Generating customized content in videos has received increasing attention recently. However, existing works primarily focus on
customized text-to-video generation for single subject, suffering from subject-missing and attribute-binding problems when the
video is expected to contain multiple subjects. Furthermore, existing models struggle to assign the desired actions to the corresponding
subjects (action-binding problem), failing to achieve satisfactory multisubject generation performance. To tackle the problems, in this
paper, we propose DisenStudio, a novel framework that can generate text-guided videos for customized multiple subjects, given
few images for each subject.
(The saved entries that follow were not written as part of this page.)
Computed values

We ran PBE0-D3(BJ) on gaseous SbCl3(C2H4) and found that its total dipole moment is 3.34 D, its highest occupied molecular orbital eigenvalue, ε<sub>HOMO</sub> is -8.14 eV, its theoretical HOMO/LUMO gap, ΔE<sub>H</sub>-L is 6.25 eV, its E<sub>ZPE</sub> is 146.4 kJ/mol, its standard molar entropy at 298 K is 444 J/(mol K) and its calculated harmonic wavenumber of the strongest IR absorption band is 352 cm^-1.
When MoO2Cl2 adsorbed on a full inhibitor layer of pyridine (bound by pyridine → pyridine*; 2.1 per nm²), less one molecule per cell, on amorphous SiO2 with 4.1 OH per nm² (1.45 nm² cell) is calculated with transition-state theory on rev-vdW-DF2//r2SCAN+rVV10 (remark: not checked against measurements; one patch of a glass that a learned potential made; the slab has a lower form; with estimated vibrations), the Arrhenius activation energy of molecular desorption at 400 °C is 0.83 eV, the log10 k<sub>des</sub> (k<sub>des</sub> in s⁻¹) for desorption of the intact molecule at 250 °C is 9.3, the log10 k<sub>des</sub> (k<sub>des</sub> in s⁻¹) for desorption of the intact molecule at 400 °C is 11.1 and the log10 k<sub>des</sub> (k<sub>des</sub> in s⁻¹) for desorption of the intact molecule at 550 °C is 12.2.
We ran transition-state theory on optB88-vdW//r2SCAN+rVV10 on RuO4 adsorbed on a full inhibitor layer of 2,2,6,6-tetramethyl-3,5-heptanedione (enol) (bound by Hthd → C11H19O2* + ½ H2; 1.9 per nm²), less one molecule per cell, on Ru (0001), bare (in-plane cell area 1.57 nm²) (remark: not checked against measurements; the adsorbed precursor has a lower state, perhaps behind a barrier; with estimated vibrations) and found that its Arrhenius activation energy of molecular desorption at 250 °C is 4.52 eV, its log10 k<sub>des</sub> (k<sub>des</sub> in s⁻¹) for desorption of the intact molecule at 150 °C is -36.1, its log10 k<sub>des</sub> (k<sub>des</sub> in s⁻¹) for desorption of the intact molecule at 250 °C is -25.8 and its log10 k<sub>des</sub> (k<sub>des</sub> in s⁻¹) for desorption of the intact molecule at 350 °C is -18.8.
When the initial uptake of HfCl4 after the inhibitor ethanol (100 Pa; a full layer wherever it stays) on pair of bare Mo(110) and, as its reference, amorphous SiO<sub>2</sub> with 4.1 OH/nm² (10 Pa precursor partial pressure) is calculated with transition-state theory on r2SCAN+rVV10 (no better than guessing on published processes) (remark: this method missed its lab check on sticking probabilities; first steps on ideal surfaces, not a film's selectivity; one patch of a glass that a learned potential made; the slab has a lower form; this approach missed its lab check on selectivity; uptake on Mo(110) is rough), the log10 of the ratio of the uptake rate on Mo(110) to that on SiO<sub>2</sub> at 150 °C is -10.6, the log10 of the ratio of the uptake rate on Mo(110) to that on SiO<sub>2</sub> at 250 °C is -9.4 and the log10 of the ratio of the uptake rate on Mo(110) to that on SiO<sub>2</sub> at 350 °C is -8.6.
We ran DFT-r2SCAN on Ru on Al's site in Al3Zr (space group I4/mmm) (the 4c Al site, D023 structure) (remark: not checked against measurements) and found that its defect formation energy relative to the lowest-energy Ru site at the Al-rich limit where a native defect becomes spontaneous is 1.74 eV, its defect formation energy relative to the lowest-energy Ru site at the Zr-rich limit where a native defect becomes spontaneous is 0.02 eV and its relative formation energy of Ru (most stable site = 0) at chemical potentials midway between the two limits is 0.02 eV.
We ran DFT-r2SCAN on Li substituting for W at the unstable stacking fault for 1/2[11-1] slip on (112) in W (tungsten) (space group Im-3m) (remark: not checked against measurements) and found that its ΔE<sub>seg</sub> (site adjacent to the fault plane, nearest position, negative = segregation favored) is -0.697 eV.
We ran scalar-relativistic r2SCAN on an isolated neutral Na–V atom pair (best candidate found for the electronic ground state) and found that its energy of the second-lowest electron configuration found relative to the lowest at r = 1.6 Å is 0.61 eV, its energy of the second-lowest electron configuration found relative to the lowest at r = 1.8 Å is 0.10 eV, its energy of the second-lowest electron configuration found relative to the lowest at r = 2 Å is 0.14 eV, its energy of the second-lowest electron configuration found relative to the lowest at r = 2.2 Å is 0.21 eV, its energy of the second-lowest electron configuration found relative to the lowest at r = 2.4 Å is 0.21 eV and its energy of the second-lowest electron configuration found relative to the lowest at r = 2.6 Å is 0.18 eV.
When Ba-doped polar orthorhombic Hf<sub>0.5</sub>Zr<sub>0.5</sub>O<sub>2</sub> (Pca2₁) with Ba on 3.12% of cation sites and charge-compensating vacancies on 1.56% of O sites ((001) thin film under +2% biaxial strain, one quasirandom Zr<sub>16</sub>Hf<sub>15</sub>BaO<sub>63</sub> supercell) is calculated with r2SCAN+rVV10, the average transverse effective charge Z*<sub>T</sub> of Ba is 2.83 e, the average transverse effective charge Z*<sub>T</sub> of Hf is 5.23 e, the average transverse effective charge Z*<sub>T</sub> of Zr is 5.29 e and the average transverse effective charge Z*<sub>T</sub> of O is -2.64 e.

DFT results

Compound, System, Functional, Remark, Result
bare RuAl(110), "P atom (bonded to 2 Ru and 2 Al of the surface) of reacted PCl3 (split into P (on Al and Ru) and 3 × Cl (on Al and Ru)), coverage 1.00 per nm²", RPBE ΔSCF on r2SCAN+rVV10 geometries, "its lab check passed, but had no case like this; other products may be lower", "core-level P 2p3/2 binding energy (from the Fermi level, calibrated to one measured line) 128.60 eV"
bare Cu(111), "P atom (bonded to 3 Cl, and to Cu of the surface) of intact adsorbed PCl3, coverage 1.14 per nm²", PBEsol ΔSCF on r2SCAN+rVV10 geometries, "its lab check passed, but had no case like this; at best metastable, as a reacted form is lower", "core-level P 2p3/2 binding energy (from the Fermi level, calibrated to one measured line) 132.24 eV"
bare NiAl(110), "P atom (bonded to 3 Cl, and to Ni of the surface) of intact adsorbed PCl3, coverage 1.08 per nm²", PBEsol ΔSCF on r2SCAN+rVV10 geometries, "its lab check passed, but had no case like this; at best metastable, as a reacted form is lower", "core-level P 2p3/2 binding energy (from the Fermi level, calibrated to one measured line) 132.05 eV"
pristine C54 TiSi₂(001), "P atom (bonded to 3 H, and to Ti of the surface) of intact adsorbed PH3, adsorbed at a surface density of 0.64 × 10¹⁴ per cm²", PBEsol ΔSCF on r2SCAN+rVV10 geometries, "its lab check passed, but had no case like this; the thin slab distorts; the surface is metastable, as it has a lower form; at best metastable, as a reacted form is lower", "core-level P 2p3/2 binding energy (from the Fermi level, calibrated to one measured line) 131.03 eV"
a-Al₂O₃ (7.2 OH/nm²), "P atom (in Cl2P; bonded to 2 Cl, and to O of the surface) of reacted PCl3 (split into Cl2P (on O) and HCl (with H from the slab, with no bond to the surface)), adsorbed at a surface density of 0.90 × 10¹⁴ per cm²", PBEsol ΔSCF on r2SCAN+rVV10 geometries, "its lab check passed, but had no case like this; one small patch, and a learned potential made the glass; the surface is metastable, as it has a lower form; other products may be lower", "core-level P 2p3/2 binding energy (from the vacuum level of the adsorbate-free surface, calibrated to one measured line) 137.81 eV"
bare InP(110), -, PBEsol ΔSCF on r2SCAN+rVV10 geometries, -, "core-level P 2p3/2 binding energy (interior line, about 4 Å deep, from the vacuum level, calibrated to one measured line) 133.51 eV"
"bare, unpassivated (1̄11) surface of the monoclinic polymorph of HfO₂", "P atom (bonded to 3 H, and to Hf of the surface) of intact adsorbed PH3, adsorbed at a surface density of 0.76 × 10¹⁴ per cm²", PBEsol ΔSCF on r2SCAN+rVV10 geometries, "its lab check passed, but had no case like this", "core-level P 2p3/2 binding energy (from the vacuum level of the adsorbate-free surface, calibrated to one measured line) 136.58 eV"
bare Rh(111), "P atom (bonded to 3 H, and to Rh of the surface) of intact adsorbed PH3, coverage 1.01 per nm²", RPBE ΔSCF on r2SCAN+rVV10 geometries, "its lab check passed, but had no case like this; at best metastable, as a reacted form is lower", "core-level P 2p3/2 binding energy (from the Fermi level, calibrated to one measured line) 130.69 eV"
pristine Mo(110), "P atom (bonded to 4 Mo of the surface) of reacted PCl3 (split into P (on Mo) and 3 × Cl (on Mo)), adsorbed at a surface density of 0.89 × 10¹⁴ per cm²", RPBE ΔSCF on r2SCAN+rVV10 geometries, "its lab check passed, but had no case like this; other products may be lower", "core-level P 2p3/2 binding energy (from the Fermi level, calibrated to one measured line) 128.08 eV"
pristine Ir(111), "P atom (bonded to 3 H, and to Ir of the surface) of intact adsorbed PH3, adsorbed at a surface density of 0.98 × 10¹⁴ per cm²", RPBE ΔSCF on r2SCAN+rVV10 geometries, "its lab check passed, but had no case like this; at best metastable, as a reacted form is lower", "core-level P 2p3/2 binding energy (from the Fermi level, calibrated to one measured line) 130.84 eV"
gaseous phosphorus pentafluoride (PF5), "P atom (bonded to 5 F), isolated molecule", RPBE ΔSCF on r2SCAN+rVV10 geometries, -, "core-level P 2p3/2 binding energy (from the vacuum level, calibrated to one measured line) 144.00 eV; core-level P 2p3/2 binding-energy shift (relative to P bonded to 3 H in gaseous PH3) 6.96 eV"
pristine Co(0001), "P atom (in PH2; bonded to 2 H, and to 3 Co of the surface) of reacted PH3 (split into PH2 (on Co) and H (on Co)), adsorbed at a surface density of 1.19 × 10¹⁴ per cm²", RPBE ΔSCF on r2SCAN+rVV10 geometries, "its lab check passed, but had no case like this; other products may be lower", "core-level P 2p3/2 binding energy (from the Fermi level, calibrated to one measured line) 129.51 eV"
SiO₂/Si(001) stack (structure 3), "added P atom (bonded to 3 Si at 2.24 to 2.30 Å; 0.8 Å into the Si from the interface) at a Si dangling bond (backed by three Si, a centre of the Pb family) with P in place of the Si (charge 0; 0.8 Å into the Si from the interface) in a stack", HSE06 ΔSCF, atoms' shifts narrowly missed their lab check; one small model of the interface, "core-level P 2p3/2 binding energy (from the valence band maximum of Si, calibrated to one measured line) 128.32 eV"
pristine Ru(0001), "P atom (bonded to 3 Ru of the surface) of reacted PH3 (split into P (on Ru) and 3 × H (on Ru)), adsorbed at a surface density of 0.99 × 10¹⁴ per cm²", r2SCAN ΔSCF on r2SCAN+rVV10 geometries, "its lab check passed, but had no case like this; other products may be lower", "core-level P 2p3/2 binding energy (from the Fermi level, calibrated to one measured line) 128.18 eV"
pristine p(2×2)-reconstructed Si(100) with buckled dimers, "P atom (bonded to 3 Cl, and to Si of the surface) of intact adsorbed PCl3, adsorbed at a surface density of 0.85 × 10¹⁴ per cm²", PBEsol ΔSCF on r2SCAN+rVV10 geometries, "its lab check passed, but had no case like this; at best metastable, as a reacted form is lower; less sure, as electrons probably drifted into a level that the hole pulls down", "core-level P 2p3/2 binding energy (from the vacuum level of the adsorbate-free surface, calibrated to one measured line) 137.80 eV"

Computed values

| compound | symmetry | case | theory | remark | result | expt. |
|---|---|---|---|---|---|---|
| CsTmZnTe3 | No. 63 | - | DFT-PBEsol | - | formation energy -1.06 eV/atom | - |
| L10 TiRh | - | - | AM05 | - | average volume per atom 14.4 A^3/atom | volume = 14.95 Å³/atom (diffraction) |
| zirconium orthosilicate (ZrSiO4) | No. 141 | - | HSE06+D3 | - | calculated smallest direct gap 6.91 eV | - |
| SrMn2As2 | No. 164 | - | BLYP | - | formation energy -0.62 eV/atom | - |
| cervantite (antimony(III,V) oxide) | - | - | r²SCAN+D3 | - | average volume per atom 12.9 A^3/atom | volume = 12.81 Å³/atom (diffraction) |
| scheelite-type strontium molybdate | - | - | PBE+D3 | - | average volume per atom 14.7 A^3/atom | volume = 14.55 Å³/atom (diffraction) |
| Cr3Si-type trimolybdenum silicide | - | - | PBE+D3 | - | elastic constant C33 509 GPa; elastic constant C44 120 GPa; elastic constant C66 120 GPa | C44 = 130 GPa (single crystal, nanoindentation) |
| monoclinic nickel(II) tungstate | - | - | DFT-PBE | - | a 4.616 Å; cell length b 5.713 Å; unit cell dimension c 4.955 Å; unit cell parameter beta 90.06 degrees | a = 4.6, b = 5.666, c = 4.912 Å (powder X-ray diffraction, on the paper's own axes) |
| NaAsS2 | No. 14 | - | AM05 | - | average volume per atom 24.1 A^3/atom | volume = 23.00 Å³/atom (diffraction) |
| wulfenite (lead(II) molybdate) | No. 88 | - | r²SCANh | - | calculated smallest direct gap 3.87 eV | - |
| Os | P63/mmc | - | r²SCAN+D4 | - | longitudinal wave velocity vl 6.01 km s⁻¹; transverse elastic wave velocity 3.55 km s⁻¹; θ_Debye 486 K | longitudinal speed of sound = 5750 m/s (polycrystal, 293 K), transverse speed of sound = 3340 m/s (hcp), Debye temperature = 500 K (hexagonal) |
| delta′-LiAl3 | No. 221 | - | revPBE | - | formation energy -0.09 eV/atom | - |
| monoclinic lanthanum dititanate | - | - | HSEsol | - | ε(0) 50.6 | static permittivity = 50 (ceramic) |
| LuCo3 | No. 166 | - | PET-OMat (a learned potential that was trained on PBE), at its own relaxed structure and not DFT's | - | average volume per atom 13.9 A^3/atom | - |
| D019 Mg3Cd | - | - | rVV10 | - | formation energy -0.07 eV/atom | formation enthalpy = -22.6 kJ/mol for Mg3Cd (298 K) |
| MgCu2-type ZrFe2 | - | - | hybrid DFT (HSE06) | - | bulk modulus 123 GPa | bulk modulus = 148.2 GPa |
| CdCl2-type cobalt dichloride | - | - | revTPSS | it relaxed far from the starting structure | average volume per atom 25.9 A^3/atom | volume = 21.09 Å³/atom (diffraction) |
| C16 Zr2Ni | - | - | optB88-vdW | - | average volume per atom 18.3 A^3/atom | volume = 18.47 Å³/atom (diffraction) |
| cubic lanthanum(III) oxide | No. 206 | - | DFT-PBE | - | average volume per atom 18.5 A^3/atom | volume = 18.62 Å³/atom (diffraction) |
| Mg2Cu | No. 70 | - | revTPSS | - | formation energy -0.06 eV/atom | formation enthalpy = -26.4 kJ/mol, or -0.09121 eV/atom (powder, solution calorimetry in liquid tin) |
| D0a NbNi3 | - | - | DFT (r2SCAN) | - | average volume per atom 12.1 A^3/atom | volume = 12.32 Å³/atom (diffraction) |
| bismuth thiophosphate (BiPS4) | No. 73 | - | r²SCAN+rVV10 | - | average volume per atom 23.9 A^3/atom | volume = 24.13 Å³/atom (diffraction) |
| BaTiSi3O9 | No. 188 | - | rVV10 | - | a 6.701 Å; unit cell dimension c 9.880 Å | a = 6.641, c = 9.76 Å (benitoite) |
| CrF3 | R-3c | - | hybrid DFT (HSE06) | - | a 5.117 Å; unit cell dimension c 13.191 Å | a = 4.986, c = 13.214 Å (time-of-flight neutron powder diffraction) |
| tetragonal WSi2 | I4/mmm | - | OFR2 | - | formation energy -0.30 eV/atom | formation enthalpy = -91.8 kJ/mol |
| FeI2 | P-3m1 | on the r2SCAN+U+rVV10 structure | B3LYP | - | calculated smallest direct gap 2.64 eV | - |
| scacchite (MnCl2) | R-3m | - | optB88-vdW | - | calculated band gap 2.05 eV | - |
| LaVO4 | P21/c | - | PBE+D3 | the highest of several in any direction | νLO(Γ) 917 1/cm | - |
| epsilon-FeSi | P213 | - | rVV10 | - | formation energy -0.41 eV/atom | formation enthalpy = -80.3 kJ/mol (298 K) |
| filled skutterudite CeFe4P12 | No. 204 | - | rVV10 | - | a 7.877 Å | a = 7.792 Å (filled skutterudite, X-ray diffraction) |
| K2NiF4-type strontium orthotitanate | - | - | revTPSS | - | formation energy -3.13 eV/atom | formation enthalpy = -2288 kJ/mol, or -3.387 eV/atom (298 K, Kubaschewski's thermochemical tables) |
| C14 Laves phase TiCr2 | - | - | vdW-DF3-opt2 | - | bulk modulus 208 GPa | bulk modulus = 159 GPa (C14) |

Specifically, DisenStudio enhances a pretrained diffusion-based text-to-video model with our proposed
spatial-disentangled cross-attention mechanism to associate each subject with the desired action. Then the model is customized for the
multiple subjects with the proposed motion-preserved disentangled finetuning, which involves three tuning strategies: multi-subject cooccurrence
tuning, masked single-subject tuning, and multi-subject motion-preserved tuning. The first two strategies guarantee the subject occurrence and
preserve their visual attributes, and the third strategy helps the model maintain the temporal motion-generation ability when finetuning on static
images. We conduct extensive experiments to demonstrate our proposed DisenStudio significantly outperforms existing methods in various metrics.
Additionally, we show that DisenStudio can be used as a powerful tool for various controllable generation applications.